# [Study text]
↓
Re: Keep elog(ERROR) and ereport(ERROR) calls in the cold path

Robert Haas <robertmhaas@gmail.com>

From: Robert Haas <robertmhaas@gmail.com>
To: David Rowley <dgrowleyml@gmail.com>
Cc: PostgreSQL Developers <pgsql-hackers@lists.postgresql.org>
Date: 2020-06-25T15:53:28Z
Lists: pgsql-hackers
On Wed, Jun 24, 2020 at 9:51 PM David Rowley <dgrowleyml@gmail.com> wrote:
> $ pgbench -n -f pg-tpch/queries/q01.sql -T 120 tpch
>
> Which is about a 1.42% increase in performance. That's not exactly
> groundbreaking, but pretty useful to have if that happens to apply
> across the board for execution performance.
>
> For pgbench -S:
>
> My results were a bit noisier than the TPCH test, but the results I
> obtained did show about a 10% increase in performance:

This is pretty cool, particularly because it affects single-client
performance. It seems like a lot of ideas people have had about
speeding up pgbench performance - including me - have improved
performance under concurrency at the cost of very slightly degrading
single-client performance. It would be nice to claw some of that back.
↑
# [What is being asked]
Answer these questions on the mailing-list message above.
1. About what increase in performance did the test run with pg-tpch/queries/q01.sql show?
2. About what increase in performance did the results for pgbench -S show?
3. What kind of performance does the reply say the change affects?

# [Source data]
↓
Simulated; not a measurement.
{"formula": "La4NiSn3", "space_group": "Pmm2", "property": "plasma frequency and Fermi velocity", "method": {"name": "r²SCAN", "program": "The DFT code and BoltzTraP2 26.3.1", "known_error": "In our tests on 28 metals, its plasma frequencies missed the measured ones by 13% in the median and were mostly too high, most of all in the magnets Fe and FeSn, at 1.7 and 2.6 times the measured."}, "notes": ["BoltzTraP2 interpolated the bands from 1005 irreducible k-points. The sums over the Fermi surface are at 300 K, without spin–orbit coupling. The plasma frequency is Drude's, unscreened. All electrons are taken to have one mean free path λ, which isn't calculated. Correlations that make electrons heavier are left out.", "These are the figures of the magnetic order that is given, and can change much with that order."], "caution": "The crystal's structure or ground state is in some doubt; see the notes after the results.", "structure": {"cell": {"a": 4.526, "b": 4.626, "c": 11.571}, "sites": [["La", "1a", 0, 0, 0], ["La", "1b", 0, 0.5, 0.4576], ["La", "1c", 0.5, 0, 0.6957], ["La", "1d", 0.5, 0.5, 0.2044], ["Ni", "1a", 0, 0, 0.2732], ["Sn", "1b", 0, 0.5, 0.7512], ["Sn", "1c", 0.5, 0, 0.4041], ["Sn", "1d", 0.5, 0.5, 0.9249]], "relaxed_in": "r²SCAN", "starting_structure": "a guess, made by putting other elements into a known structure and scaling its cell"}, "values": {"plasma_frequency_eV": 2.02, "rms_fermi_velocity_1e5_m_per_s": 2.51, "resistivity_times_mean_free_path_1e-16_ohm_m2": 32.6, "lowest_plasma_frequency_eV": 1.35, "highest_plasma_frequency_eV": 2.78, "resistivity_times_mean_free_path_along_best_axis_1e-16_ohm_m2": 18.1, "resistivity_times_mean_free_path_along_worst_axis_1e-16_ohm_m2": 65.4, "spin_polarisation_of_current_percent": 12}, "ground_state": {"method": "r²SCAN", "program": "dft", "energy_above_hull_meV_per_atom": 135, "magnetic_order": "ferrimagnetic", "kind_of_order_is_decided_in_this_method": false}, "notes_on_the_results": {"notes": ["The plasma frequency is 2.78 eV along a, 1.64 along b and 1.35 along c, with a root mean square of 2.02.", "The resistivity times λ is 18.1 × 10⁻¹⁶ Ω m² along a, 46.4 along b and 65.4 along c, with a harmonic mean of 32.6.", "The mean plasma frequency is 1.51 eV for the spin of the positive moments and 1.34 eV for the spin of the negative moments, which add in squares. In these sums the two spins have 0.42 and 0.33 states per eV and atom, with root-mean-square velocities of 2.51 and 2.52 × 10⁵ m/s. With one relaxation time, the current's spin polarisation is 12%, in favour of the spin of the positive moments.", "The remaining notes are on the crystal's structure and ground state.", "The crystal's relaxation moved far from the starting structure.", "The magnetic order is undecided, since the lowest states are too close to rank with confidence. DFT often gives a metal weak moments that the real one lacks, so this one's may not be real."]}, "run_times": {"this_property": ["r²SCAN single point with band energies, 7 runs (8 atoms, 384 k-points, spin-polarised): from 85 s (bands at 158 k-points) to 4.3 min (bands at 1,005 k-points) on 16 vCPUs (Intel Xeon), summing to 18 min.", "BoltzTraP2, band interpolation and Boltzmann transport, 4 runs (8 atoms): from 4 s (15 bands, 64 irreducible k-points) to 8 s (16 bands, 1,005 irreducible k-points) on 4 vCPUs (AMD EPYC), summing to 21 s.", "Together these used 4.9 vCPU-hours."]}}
↑
# [Response to the task]
1. About 1.42%.
2. About 10%.
3. Single-client performance.